> _SOURCE EXTRACT_

On 6 Apr 2008, at 12:13 AM, Martin Maechler wrote:
"Jon" == Jonathan Baron <baron at psych.upenn.edu> on Sat, 5 Apr 2008 07:21:19 -0400 writes:
Jon> On 04/05/08 12:10, Reinhold Kliegl wrote: [...]
In perspective, I think the p-value problem will simply go away.
Jon> I'm not sure what you mean here. If you mean to
Jon> replace them with confidence intervals, I have no
Jon> problem with that. But, as a journal editor, I am
Jon> afraid that I will continue to insist on some sort of
Jon> evidence that effects are real. This can be done in
Jon> many ways. But too many authors submit articles in
Jon> which the claimed effects can result from random
Jon> variation, either in subjects ("participants*") or
Jon> items, and they don't correctly reject such alternative
Jon> explanations of a difference in means.

> _YOUR INSTRUCTIONS_
In the mailing-list exchange about p-values, what role does Jonathan Baron say he holds?

> _GIVEN DATA_
r2SCAN run on Pt4Pr3 in R-3 finished: B0 = 106 GPa
r²SCAN+rVV10 run on Ag2RbAsS4 in I222 finished: B0 = 29 GPa
r2SCAN run on Zr4TcZn3 in P4/mmm finished: B0 = 125 GPa
r²SCAN+rVV10 run on trirutile zinc tantalate finished: B0 = 213 GPa
r2SCAN run on Al2Nb3TiC2 in P3m1 finished: B0 = 177 GPa
r²SCAN+U run on VZrO3 in R3c finished: B0 = 174 GPa
r2SCAN run on Hf4BN2 in C2/m finished: B0 = 191 GPa
r²SCAN+U run on VSnO4 in I41md finished: B0 = 218 GPa
r²SCAN+rVV10 run on TaMg2N2 in P-3m1 finished: B0 = 145 GPa
r2SCAN run on Sc2MgS3 in P-3m1 finished: B0 = 95 GPa
r2SCAN run on orthorhombic lanthanum yttriate in Pnma finished: B0 = 144 GPa
r²SCAN+rVV10 run on Bi4Se5S in C2/m finished: B0 = 34 GPa
r2SCAN run on InAsO4 in P21/c finished: B0 = 197 GPa
r2SCAN run on CaGa2Al2 in I4/mmm finished: B0 = 66 GPa
r²SCAN+rVV10 run on SnInSb in P3m1 finished: B0 = 43 GPa
r²SCAN+U+rVV10 run on inverse trirutile Cr2WO6 in P42/mnm finished: B0 = 239 GPa
r2SCAN run on strontium metagermanate in P-1 finished: B0 = 67 GPa; vs experiment: SrGeO3 (Pm-3m): bulk modulus = 203 GPa (powder, synchrotron X-ray diffraction at 22-55 GPa)
r²SCAN+U run on cadmium cobaltite in Fd-3m finished: B0 = 209 GPa
r²SCAN+U run on MnSi2O6 in P42/mnm finished: B0 = 288 GPa
r²SCAN+rVV10 run on 2H-tungsten telluride in P63/mmc finished: B0 = 41 GPa
r2SCAN run on Ta2Ti3C4 in P-3m1 finished: B0 = 261 GPa
r2SCAN run on FeCo4Ni8 in I4/m finished: B0 = 218 GPa
r2SCAN run on ZrTe4 in P4/mcc finished: B0 = 28 GPa
r2SCAN run on RuCa3O6 in R-3 finished: B0 = 115 GPa
r2SCAN run on NiRe3Ti4 in P4/mmm finished: B0 = 217 GPa
r2SCAN run on AlTi2Ge3 in Amm2 finished: B0 = 120 GPa
r²SCAN+rVV10 run on Sr2Ir2Sn in C2/c finished: B0 = 81 GPa
r2SCAN run on Al3AgAs2Te2 in P-4m2 finished: B0 = 60 GPa
r2SCAN run on AlAg9S6 in P1 finished: B0 = 64 GPa
r²SCAN+U run on GdFeO3-type VTbO3 finished: B0 = 202 GPa
r²SCAN+D4 run on Ir3Ho4 in R-3m finished: B0 = 118 GPa
r2SCAN run on NbO5As in P4/nmm finished: B0 = 101 GPa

> _WRITTEN RESPONSE_
Journal editor.